The result is a system where a single payload typically costs a few hundred tokens instead of tens of thousands — about 98% saved across a full session.
MCP server
The server is the front door. It exposes the ctx_* tools your agent sees —
ctx_execute, ctx_search, ctx_batch_execute, ctx_fetch_and_index,
ctx_index, and the status tools — and routes every call to the right
subsystem. It owns no business logic of its own; it validates inputs, dispatches
to the executor or the content store, and shapes the response so that only the
answer crosses back into context.
Tool descriptions follow a strict WHEN, WHEN NOT, RETURNS, EXAMPLE
structure and deliberately avoid forbidding language. The goal is to help the
model pick the right tool by describing fit, not by issuing prohibitions that the
model has to reason around.
Polyglot executor
The executor runs the model's code in a sandboxed subprocess, isolated from the agent process. It supports 12 languages. For JavaScript and TypeScript it auto-detects Bun and uses it when present for faster startup, falling back to Node.js otherwise.
Output is handled on the way out, not on the way in. When a program prints more than a threshold, the executor truncates the stream or routes it into the knowledge base rather than flooding context. That is the whole point of "Think in Code": a script that reads a 60 KB file and prints one number costs you one number.
// ctx_execute(language: "ts", code: ...)
const log = await Bun.file("build.log").text();
const errors = log.split("\n").filter((l) => l.includes("ERROR"));
console.log(`${errors.length} errors; first: ${errors[0] ?? "none"}`);Knowledge base
The content store is a SQLite database using the FTS5 full-text engine with BM25
ranking. Indexed content is chunked by type so search returns focused, relevant
snippets: Markdown splits by headings, JSON splits by key paths, and plain text
splits by lines. When you call ctx_search, BM25 scores the chunks and returns
the best matches — not the raw document.
This is what lets a fetched web page, a long log, or a directory of files become durable, queryable memory instead of a one-time context cost.
Security layer
Before any command runs, a security layer evaluates it against deny and allow rules and screens for shell-escape attempts. Denied commands never reach the sandbox. The layer distinguishes two kinds of refusal: a neutral redirect, which simply steers a command to a better tool, and a true restriction, which blocks something genuinely unsafe. Routing-deny reasons keep those cases separate so the model gets an accurate signal instead of a blanket "no".
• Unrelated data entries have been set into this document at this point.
- Zr$_{3}$Mo$_{2}$Co$_{2}$Si$_{2}$ (R$\bar{3}$m, No. 166): DFT (r2SCAN) ΔE$_{f}$ -0.34 eV/atom
- MnMoBO$_{4}$ (Pnma, No. 62): r2SCAN+U crystal density 5.19 g/cm³, energy relative to competing phases 49 meV/atom
- RuScNi2Ba4O12 (R3m, rhombohedral), (01-12) facet: r2SCAN+U (remark: may be polar) surface energy σ 0.96 J/m²
- MgZnSnSb2Te (P3m1): r2SCAN+rVV10 bulk elastic modulus 43 GPa
- W7Ge3 (P4/nmm): DFT (r2SCAN) atomic volume 15.5 A^3/atom
- Cr$_{3}$Co$_{7}$Ga$_{6}$ (R$\bar{3}$m, No. 166): DFT (r2SCAN) elastic shear modulus 98 GPa, modulus of elasticity in tension 247 GPa
- W$_{7}$Mo (Im$\bar{3}$m, No. 229): DFT (r2SCAN) bulk elastic modulus 313 GPa
- Cs$_{5}$Ni$_{2}$Fe$_{3}$O$_{10}$ (Cc, No. 9): r2SCAN+U elastic shear modulus 16 GPa, modulus of elasticity in tension 45 GPa
- Ag$_{4}$TeO$_{5}$ (P$\bar{1}$, No. 2): hybrid DFT (HSE06) computed lowest direct bandgap 1.02 eV
- CON$_{2}$S$_{2}$ (C2/c, No. 15): r2SCAN+rVV10 ΔE$_{f}$ 0.01 eV/atom
- As2TeSeS (Cc): optB86b-vdW net magnetic moment μ 0.00 μB/atom
- SrTa$_{2}$H$_{7}$ (Fd$\bar{3}$m, No. 227): DFT (r2SCAN) ΔE$_{f}$ -0.35 eV/atom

Computed values

Q: What does r²SCAN+rVV10 give for a full inhibitor layer of benzoic acid (bound by PhCOOH + OH* → C7H5O2* + H2O) on amorphous SiO$_{2}$ with 4.1×10¹⁴ OH/cm² (1.45 nm² cell, 3.4 molecules per nm²) (remark: one patch of a glass that a learned potential made; the slab has a lower form)?
A: The average O-Si bond length to the surface is 1.65 Å, the mean Q$_{Bader}$ of a molecule's largest adsorbed fragment is -0.84 e and the supercell dipole moment change from the uninhibited surface, positive when the positive end points to the vacuum is 0.96 e Å.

compound & symmetry & functional & remark & result \\
\hline
Co₂NbYSb₂ & Pmn2₁ & DFT (r2SCAN) & - & formation energy relative to the convex hull 69 meV atom⁻¹; cohesive energy E_c 4.76 eV per atom; density 7.89 g/cm^3; energy of formation including the spin-orbit interaction -0.575 eV per atom \\
LaLi₃I₆ & C2 & r²SCAN+rVV10 & - & hole effective mass at 19° from the c* axis 0.96 m_e; hole effective mass m_h* at 19° from [100] 2.0 m_e; effective hole mass parallel to b 4.1 m_e \\
Sn₃Ga₂ & R3̄c & DFT (r2SCAN) & - & Ga 4s electron count per atom (filled states) 1.3; centroid of the occupied Ga 4s PDOS (E_F = 0) -5.89 eV; Ga 4p electron count per atom (filled states) 2.0; centroid of the occupied Ga 4p PDOS (E_F = 0) -3.99 eV; Sn 5s electron count per atom (filled states) 1.5; centroid of the occupied Sn 5s PDOS (E_F = 0) -6.61 eV \\
RbMnAsO & Pmc21 & DFT (r2SCAN) & - & electron effective mass along the c axis 0.21 m_e; electron effective mass m_e* along the a direction 2.1 m_e; electron effective mass m_e* along the b direction 3.7 m_e \\
CuTiPSe5 & P-1 & r²SCAN+rVV10 & - & C11 100 GPa; C12 7.5 GPa; C13 12.5 GPa; C22 28.3 GPa; C23 10.1 GPa; C33 51.0 GPa \\
Ga₂In₈Mg & Cmmm & DFT (r2SCAN) & - & 450 nm reflectance 89 %; 550 nm reflectance 89 %; 633 nm reflectance 89 %; 650 nm reflectance 89 % \\
RhNi₅Sc₆ & Cmmm & DFT (r2SCAN) & - & optical absorption per unit volume of a small spherical particle in water between 400 and 700 nm 21 μm²/μm³; optical absorption per unit volume of a small spherical particle in water between 700 and 1350 nm 8.6 μm²/μm³ \\
LaAu2In & Pmmn & DFT (r2SCAN) & metallic, and in good metals electrons carry most of the heat & Pugh's ratio B/G 6.35; longitudinal sound velocity 2.84 km s⁻¹; v_t 1.03 km s⁻¹; mean acoustic wave velocity 1.17 km s⁻¹; Θ_D 121 K; minimum phonon thermal conductivity 0.33 W/(m·K) \\
NbTlOBr₄ & C2 & hybrid DFT (HSE06) & - & theoretical lowest direct bandgap 2.10 eV; theoretical fundamental gap including spin–orbit effects 1.72 eV; theoretical SOC-corrected minimum direct gap 2.05 eV \\
GdFrTe₄ & P4/nbm & r²SCAN+rVV10 & - & antiferromagnetic ordering temperature 2.8 K; T_MFA 7.3 K; paramagnetic Curie–Weiss temperature -16 K; bandwidth of spin-wave excitations 0.85 meV; fastest spin-wave speed 0.62 km s⁻¹ \\
AlCdLa₃S₇ & P6₃ & hybrid DFT (HSE06) & - & theoretical VBM–CBM gap 3.3 eV \\
ZrMgGe & Pnma & DFT (r2SCAN) & - & resistivity × MFP, worst axis 35.3 ×10⁻¹⁶ Ω m² \\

A redirect is not a failure. When a command is pointed at the sandbox instead of being run inline, that is the system protecting your context window, not restricting what you can do.
Runtime detection
A runtime-detection layer probes the machine for available language runtimes —
which interpreters are installed, whether Bun is present, what versions exist —
so the executor can choose the fastest viable path for each language. This is
also what context-mode doctor reports on when it checks your runtimes.
SessionDB and analytics
Session events are captured in a separate SQLite database, SessionDB. It runs in
WAL journal mode with a configured busy_timeout and no external lockfile, which
makes it multi-writer safe: several hook processes can record events
concurrently without corrupting state or blocking each other. That property
matters because hooks fire from many short-lived processes, not one long-running
one.
On top of SessionDB sit the session modules: extract pulls structured signal out
of raw events, snapshot captures point-in-time state, and analytics turns the
record into the numbers you see in ctx stats and the Insight dashboard. Because
this history lives outside the context window, it survives compaction — your
agent can search what happened earlier even after the conversation has been
summarized.
Adapters
Each supported host connects through a per-host adapter that wires the hooks for that CLI. context-mode spans more than a dozen agent CLIs through three integration paradigms: JSON stdin/stdout hooks, TypeScript plugins, and MCP-only routing files. The adapter is the thin layer that translates a given host's event model into the same internal pipeline, so the executor, knowledge base, and SessionDB behave identically no matter where the agent runs.
Recorded decisions
A few architectural choices are worth stating plainly, because they shape how the rest of the system behaves:
- SessionDB is multi-writer safe. Concurrent hook processes can all write at
once thanks to WAL mode and
busy_timeout, with no external lockfile to contend over. - Tool descriptions are structured, not restrictive. Every tool follows
WHEN,WHEN NOT,RETURNS,EXAMPLEand avoids forbidding language so the model chooses by fit. - Deny reasons separate redirect from restriction. A neutral redirect to a better tool is reported differently from a true safety block.
- Stats use a strict compression formula. The savings figure in
ctx statscomes from a fixed formula, so the number you see is consistent and reproducible rather than an estimate.